■ PASSAGE FOR REVIEW ■
::::

[Devel] [vzlin-dev] [PATCH vz7] fuse: relax i_mutex coverage in fuse_fsync

Thu Dec 1 11:27:11 PST 2016

On 12/01/2016 10:09 PM, Maxim Patlasov wrote:
> On 12/01/2016 12:06 AM, Dmitry Monakhov wrote:
>
>> Maxim Patlasov <mpatlasov at virtuozzo.com> writes:
>>
>>> Alexey,
>>>
>>>
>>> You're right. And while composing the patch I well understood that it's
>>> possible to rework fuse_sync_writes() using a counter instead of
>>> negative bias. But the problem with flush_mtime still exists anyway.
>>> Think about it: we firstly acquire local mtime from local inode, then
>>> fill and submit mtime-update-request. Since then, we don't know when
>>> exactly fuse daemon will apply that new mtime to its metadata
>>> structures. If another mtime-update is generated in-between (e.g.
>>> "touch
>>> -d <date> file", or even simplier -- just a single direct write
>>> implicitly updating mtime), we wouldn't know which of those two
>>> mtime-update-requests are processed by fused first. That comes from a
>>> general FUSE protocol limitation: when kernel fuse queues request A,
>>> then request B, it cannot be sure if they will be processed by
>>> userspace
>>> as <A, then B> or <B, then A>.
>>>
>>>
>>> The big advantage of the patch I sent is that it's very simple,
>>> straightforward and presumably will remove 99% of contention between
>>> fsync and io_submit (assuming we spend most of time waiting for
>>> userspace ACK for FUSE_FSYNC request. There are actually three
>>> questions
>>> to answer:
>>>
>>> 1) Do we really must honor a crazy app who mixes a lot of fsyncs with a
>>> lot of io_submits? The goal of fsync is to ensure that some state is
>>> actually went to platters. An app who races io_submit-s with fsync-s
>>> actually doesn't care which state will come to platters. I'm not sure
>>> that it's reasonable to work very hard to achieve the best possible
>>> performance for such a marginal app.
>> Obiously any filesystem behave like this.
>> Task A(mail-server) may perform write/fsync, task B(mysql) do a lot
>> of io_submit-s
>> All that io may happens in parallel, fs guarantee only that metadata
>> will be serialized. So all that concurent IO flowa to blockdevice which
>> does no have i_mutex so all IO indeed happen concurrently.
>
> Looks as you're comparing an app doing POSIX
> open/read/write/fsync/close with fs doing submit_bio. This is a
> stretch. But OK, there is a similarity. But I don't think this rather
> vague similarity proves something.

we are speaking about VM process, which essentially
re-submits IO from the guest to host like above. For sure
QEMU and VM_app have this IO pattern. Thus this
pattern MUST be optimized as this is one of our
main loads.

That is why I think that this case is not marginal
and important.

Den

::::

■ EXERCISE BRIEF ■
According to the mailing list thread on fuse_fsync, what is the goal of fsync? Please answer in one sentence.

::::

Computed values

Q: What does PET-OMAD-S (machine-learned potential) give for bismuth trioxide (Bi2O3) (space group P-3m1) (at 3 GPa)?
A: The volume per atom is 14.8 Å³/atom.
Measurements on Bi2O3 (P-421c) at ambient pressure find a volume of 16.91 Å³/atom (diffraction).

Task: estimate the LDA result for Bi5AsSe3Te3 (space group P3m1) (remark: doubtful: the gap is so narrow that the bands may be inverted).
Answer: CBM effective mass 0.32 m0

::::

■ RESPONSE TO THE TASK ■
The goal of fsync is to ensure that some state has actually gone to platters.